Given text:
The General Data Protection Regulation (GDPR) comes into force on 25th May, 2018, and this will have significant and wide-ranging impacts on organisations, including fines of up to 4% of global turnover or €20 million (whichever is greater) in the case of a breach. With the countdown to the compliance deadline well underway, organisations are currently moving from planning to implementing their GDPR readiness programmes.
In February 2018, we asked IoD members to take a GDPR preparedness survey, which aimed to collect information on the preparations, experiences and challenges faced by business leaders in Ireland in respect of compliance with the GDPR.
Drawing from the survey findings, it appears that some respondents still have limited understanding of the GDPR. 25% of respondents said their understanding of the regulation is either fair or poor.
While 75% of respondents believe their understanding of the GDPR is either excellent, very good or good, it’s concerning that, at this late stage, a quarter of business leaders still do not appear to have an understanding of the regulation.
Significantly, 27% of respondents say that their organisation is either slightly or not at all prepared for the GDPR.
Most organisations have taken steps to prepare for the GDPR (73% say their organisation is either very prepared or moderately prepared) but, with just three months to go until the compliance deadline, the finding that over a quarter of organisations are not adequately prepared is worrying.
One reason for lack of preparedness may be that 32% of the respondents say that their organisations only began preparing for the GDPR three months ago or less.
A further 21% of respondents say their organisation started preparing for the GDPR 3 to 6 months ago and 30% say 6 to 12 months ago. Just 18% started preparations a year ago or before.

How to complete this task:
Which periods does the text on the GDPR preparedness survey give for when organizations started preparing, and what percentage goes with each? List all of them.

Listed entries:
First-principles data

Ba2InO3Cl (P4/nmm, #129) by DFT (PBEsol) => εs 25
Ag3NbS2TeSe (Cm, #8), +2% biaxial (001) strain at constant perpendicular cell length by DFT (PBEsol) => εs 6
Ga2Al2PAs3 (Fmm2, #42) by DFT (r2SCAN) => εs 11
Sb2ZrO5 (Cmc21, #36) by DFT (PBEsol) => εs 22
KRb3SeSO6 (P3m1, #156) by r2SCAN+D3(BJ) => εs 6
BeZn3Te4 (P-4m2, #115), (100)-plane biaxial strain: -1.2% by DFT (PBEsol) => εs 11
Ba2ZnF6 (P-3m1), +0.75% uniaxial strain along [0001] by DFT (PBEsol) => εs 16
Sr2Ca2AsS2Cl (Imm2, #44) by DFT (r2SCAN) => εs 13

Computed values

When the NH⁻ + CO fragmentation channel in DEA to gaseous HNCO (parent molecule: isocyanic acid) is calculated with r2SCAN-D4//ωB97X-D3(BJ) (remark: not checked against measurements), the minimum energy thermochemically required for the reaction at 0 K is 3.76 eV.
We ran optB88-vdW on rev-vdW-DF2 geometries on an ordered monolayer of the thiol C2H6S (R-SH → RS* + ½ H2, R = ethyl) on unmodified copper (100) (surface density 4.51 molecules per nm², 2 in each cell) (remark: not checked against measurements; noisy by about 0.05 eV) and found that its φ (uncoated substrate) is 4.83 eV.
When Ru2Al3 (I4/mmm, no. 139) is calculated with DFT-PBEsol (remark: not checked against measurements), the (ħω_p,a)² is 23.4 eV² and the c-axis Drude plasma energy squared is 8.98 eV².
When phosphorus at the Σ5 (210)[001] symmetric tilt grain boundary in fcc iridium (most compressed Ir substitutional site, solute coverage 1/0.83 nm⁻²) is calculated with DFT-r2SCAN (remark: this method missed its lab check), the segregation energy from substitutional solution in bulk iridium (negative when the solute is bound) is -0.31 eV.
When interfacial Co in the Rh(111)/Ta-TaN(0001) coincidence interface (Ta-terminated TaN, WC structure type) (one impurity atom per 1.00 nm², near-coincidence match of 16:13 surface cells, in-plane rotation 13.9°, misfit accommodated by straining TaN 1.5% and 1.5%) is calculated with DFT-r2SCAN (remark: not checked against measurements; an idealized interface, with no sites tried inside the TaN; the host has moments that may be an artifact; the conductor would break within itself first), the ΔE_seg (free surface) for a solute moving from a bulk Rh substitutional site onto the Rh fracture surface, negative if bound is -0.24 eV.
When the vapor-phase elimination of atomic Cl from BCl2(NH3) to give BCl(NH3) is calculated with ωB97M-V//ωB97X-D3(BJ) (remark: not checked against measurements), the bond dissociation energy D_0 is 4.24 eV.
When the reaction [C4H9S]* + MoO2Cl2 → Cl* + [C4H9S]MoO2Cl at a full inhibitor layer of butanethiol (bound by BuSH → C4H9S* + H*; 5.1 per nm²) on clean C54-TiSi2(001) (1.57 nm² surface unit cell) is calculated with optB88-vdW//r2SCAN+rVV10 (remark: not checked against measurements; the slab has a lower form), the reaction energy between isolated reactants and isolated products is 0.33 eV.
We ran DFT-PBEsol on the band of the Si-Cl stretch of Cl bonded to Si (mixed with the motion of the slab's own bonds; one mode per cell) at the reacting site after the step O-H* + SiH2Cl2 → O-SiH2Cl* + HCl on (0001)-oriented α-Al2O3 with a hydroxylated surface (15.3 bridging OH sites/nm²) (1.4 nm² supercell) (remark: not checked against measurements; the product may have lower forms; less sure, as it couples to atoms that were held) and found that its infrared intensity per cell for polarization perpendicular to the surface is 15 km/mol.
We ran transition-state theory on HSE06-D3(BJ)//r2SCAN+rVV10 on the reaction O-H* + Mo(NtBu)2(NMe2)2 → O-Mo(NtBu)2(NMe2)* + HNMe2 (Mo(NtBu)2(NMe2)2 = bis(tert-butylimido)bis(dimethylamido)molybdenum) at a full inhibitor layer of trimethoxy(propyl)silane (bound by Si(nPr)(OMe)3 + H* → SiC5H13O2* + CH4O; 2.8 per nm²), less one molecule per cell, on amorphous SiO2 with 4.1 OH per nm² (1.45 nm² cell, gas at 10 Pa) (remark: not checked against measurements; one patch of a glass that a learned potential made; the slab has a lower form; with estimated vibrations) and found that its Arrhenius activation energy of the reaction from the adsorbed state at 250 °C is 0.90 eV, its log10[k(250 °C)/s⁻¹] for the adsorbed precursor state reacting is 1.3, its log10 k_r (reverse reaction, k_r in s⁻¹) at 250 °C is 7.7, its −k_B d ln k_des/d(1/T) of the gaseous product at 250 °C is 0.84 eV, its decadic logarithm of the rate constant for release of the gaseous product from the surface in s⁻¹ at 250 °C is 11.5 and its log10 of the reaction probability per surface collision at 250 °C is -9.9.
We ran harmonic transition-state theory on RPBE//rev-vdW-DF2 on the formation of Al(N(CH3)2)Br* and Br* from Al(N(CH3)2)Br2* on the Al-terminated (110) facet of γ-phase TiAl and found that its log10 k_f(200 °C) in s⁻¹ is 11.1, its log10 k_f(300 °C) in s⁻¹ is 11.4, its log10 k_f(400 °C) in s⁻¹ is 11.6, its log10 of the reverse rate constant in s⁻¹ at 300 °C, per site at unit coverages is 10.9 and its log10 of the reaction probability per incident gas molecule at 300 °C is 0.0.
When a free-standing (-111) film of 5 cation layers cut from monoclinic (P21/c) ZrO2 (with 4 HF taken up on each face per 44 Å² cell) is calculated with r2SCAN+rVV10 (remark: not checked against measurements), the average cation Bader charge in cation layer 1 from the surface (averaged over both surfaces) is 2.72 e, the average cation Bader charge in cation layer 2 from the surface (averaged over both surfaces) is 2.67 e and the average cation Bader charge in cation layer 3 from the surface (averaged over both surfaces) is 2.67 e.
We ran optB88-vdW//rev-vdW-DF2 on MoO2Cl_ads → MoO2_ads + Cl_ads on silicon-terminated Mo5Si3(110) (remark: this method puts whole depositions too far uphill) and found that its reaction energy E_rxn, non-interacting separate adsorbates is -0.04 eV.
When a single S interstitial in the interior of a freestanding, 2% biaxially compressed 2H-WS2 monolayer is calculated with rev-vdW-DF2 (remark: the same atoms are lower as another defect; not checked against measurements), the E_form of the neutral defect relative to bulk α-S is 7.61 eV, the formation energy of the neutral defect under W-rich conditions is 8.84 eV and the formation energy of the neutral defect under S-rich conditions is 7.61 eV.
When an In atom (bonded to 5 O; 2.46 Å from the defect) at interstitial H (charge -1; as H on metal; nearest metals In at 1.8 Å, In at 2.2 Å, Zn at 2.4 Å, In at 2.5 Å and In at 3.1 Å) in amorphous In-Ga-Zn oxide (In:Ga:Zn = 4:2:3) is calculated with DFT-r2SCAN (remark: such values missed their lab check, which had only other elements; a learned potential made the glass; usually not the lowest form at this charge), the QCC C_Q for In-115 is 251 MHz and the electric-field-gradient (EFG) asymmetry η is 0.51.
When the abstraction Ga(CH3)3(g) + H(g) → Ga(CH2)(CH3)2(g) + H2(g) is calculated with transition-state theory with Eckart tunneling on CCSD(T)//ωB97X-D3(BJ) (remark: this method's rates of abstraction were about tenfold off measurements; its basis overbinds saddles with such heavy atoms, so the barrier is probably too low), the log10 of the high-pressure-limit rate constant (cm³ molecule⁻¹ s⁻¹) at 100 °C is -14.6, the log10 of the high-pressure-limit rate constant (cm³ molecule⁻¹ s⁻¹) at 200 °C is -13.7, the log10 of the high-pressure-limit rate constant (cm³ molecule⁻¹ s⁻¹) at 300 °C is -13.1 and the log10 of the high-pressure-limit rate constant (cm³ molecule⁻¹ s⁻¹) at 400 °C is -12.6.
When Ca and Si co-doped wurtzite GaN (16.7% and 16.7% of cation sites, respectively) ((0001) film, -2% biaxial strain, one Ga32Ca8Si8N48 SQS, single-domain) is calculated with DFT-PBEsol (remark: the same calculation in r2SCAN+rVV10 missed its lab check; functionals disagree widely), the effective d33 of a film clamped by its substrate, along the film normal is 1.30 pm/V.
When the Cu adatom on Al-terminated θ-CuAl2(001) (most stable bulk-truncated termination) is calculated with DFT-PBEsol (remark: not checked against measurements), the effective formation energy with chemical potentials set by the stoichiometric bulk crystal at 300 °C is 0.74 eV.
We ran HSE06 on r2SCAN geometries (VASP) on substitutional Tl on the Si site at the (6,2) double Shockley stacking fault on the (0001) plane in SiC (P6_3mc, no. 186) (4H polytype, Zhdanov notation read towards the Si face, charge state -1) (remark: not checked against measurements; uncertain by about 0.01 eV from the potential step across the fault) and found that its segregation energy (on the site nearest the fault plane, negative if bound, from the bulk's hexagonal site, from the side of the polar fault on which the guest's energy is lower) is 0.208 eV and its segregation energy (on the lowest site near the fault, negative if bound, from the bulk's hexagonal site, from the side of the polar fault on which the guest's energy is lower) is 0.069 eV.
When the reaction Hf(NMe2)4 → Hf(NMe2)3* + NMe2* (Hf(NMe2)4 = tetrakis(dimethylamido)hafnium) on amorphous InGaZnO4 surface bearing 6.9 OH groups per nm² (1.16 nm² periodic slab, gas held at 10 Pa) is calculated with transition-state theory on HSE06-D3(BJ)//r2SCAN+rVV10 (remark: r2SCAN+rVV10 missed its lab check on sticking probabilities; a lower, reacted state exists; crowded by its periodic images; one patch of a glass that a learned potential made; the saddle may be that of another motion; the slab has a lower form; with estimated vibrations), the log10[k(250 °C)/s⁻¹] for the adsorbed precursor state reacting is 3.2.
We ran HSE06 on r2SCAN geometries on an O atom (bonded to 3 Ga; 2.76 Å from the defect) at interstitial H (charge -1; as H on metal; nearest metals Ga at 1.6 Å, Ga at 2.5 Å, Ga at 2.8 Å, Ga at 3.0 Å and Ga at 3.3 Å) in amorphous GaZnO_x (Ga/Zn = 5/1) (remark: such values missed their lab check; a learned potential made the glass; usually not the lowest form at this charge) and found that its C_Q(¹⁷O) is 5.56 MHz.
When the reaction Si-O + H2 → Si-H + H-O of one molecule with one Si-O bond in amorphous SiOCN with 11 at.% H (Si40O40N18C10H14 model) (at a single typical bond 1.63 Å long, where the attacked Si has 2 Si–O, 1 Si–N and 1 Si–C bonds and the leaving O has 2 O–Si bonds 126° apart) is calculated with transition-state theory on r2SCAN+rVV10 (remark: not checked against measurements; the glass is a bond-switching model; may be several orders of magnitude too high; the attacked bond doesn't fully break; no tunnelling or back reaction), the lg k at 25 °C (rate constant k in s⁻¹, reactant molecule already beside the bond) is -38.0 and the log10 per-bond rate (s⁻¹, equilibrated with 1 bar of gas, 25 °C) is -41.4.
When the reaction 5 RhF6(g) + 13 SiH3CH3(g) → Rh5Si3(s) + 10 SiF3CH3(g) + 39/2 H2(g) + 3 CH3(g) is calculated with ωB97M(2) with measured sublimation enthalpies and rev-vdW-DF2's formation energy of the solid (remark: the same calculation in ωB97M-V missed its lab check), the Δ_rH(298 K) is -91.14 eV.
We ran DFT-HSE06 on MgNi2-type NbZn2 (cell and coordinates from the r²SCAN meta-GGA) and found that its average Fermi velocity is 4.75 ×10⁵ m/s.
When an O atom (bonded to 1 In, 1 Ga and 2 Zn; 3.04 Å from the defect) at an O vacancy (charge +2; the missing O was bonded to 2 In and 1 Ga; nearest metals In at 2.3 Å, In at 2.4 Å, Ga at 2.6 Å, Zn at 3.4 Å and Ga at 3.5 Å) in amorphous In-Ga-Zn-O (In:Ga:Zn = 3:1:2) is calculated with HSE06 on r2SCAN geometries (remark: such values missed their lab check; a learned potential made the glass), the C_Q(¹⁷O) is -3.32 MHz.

Task solution:
- Three months ago or less: 32%
- 3 to 6 months ago: 21%
- 6 to 12 months ago: 30%
- A year ago or before: 18%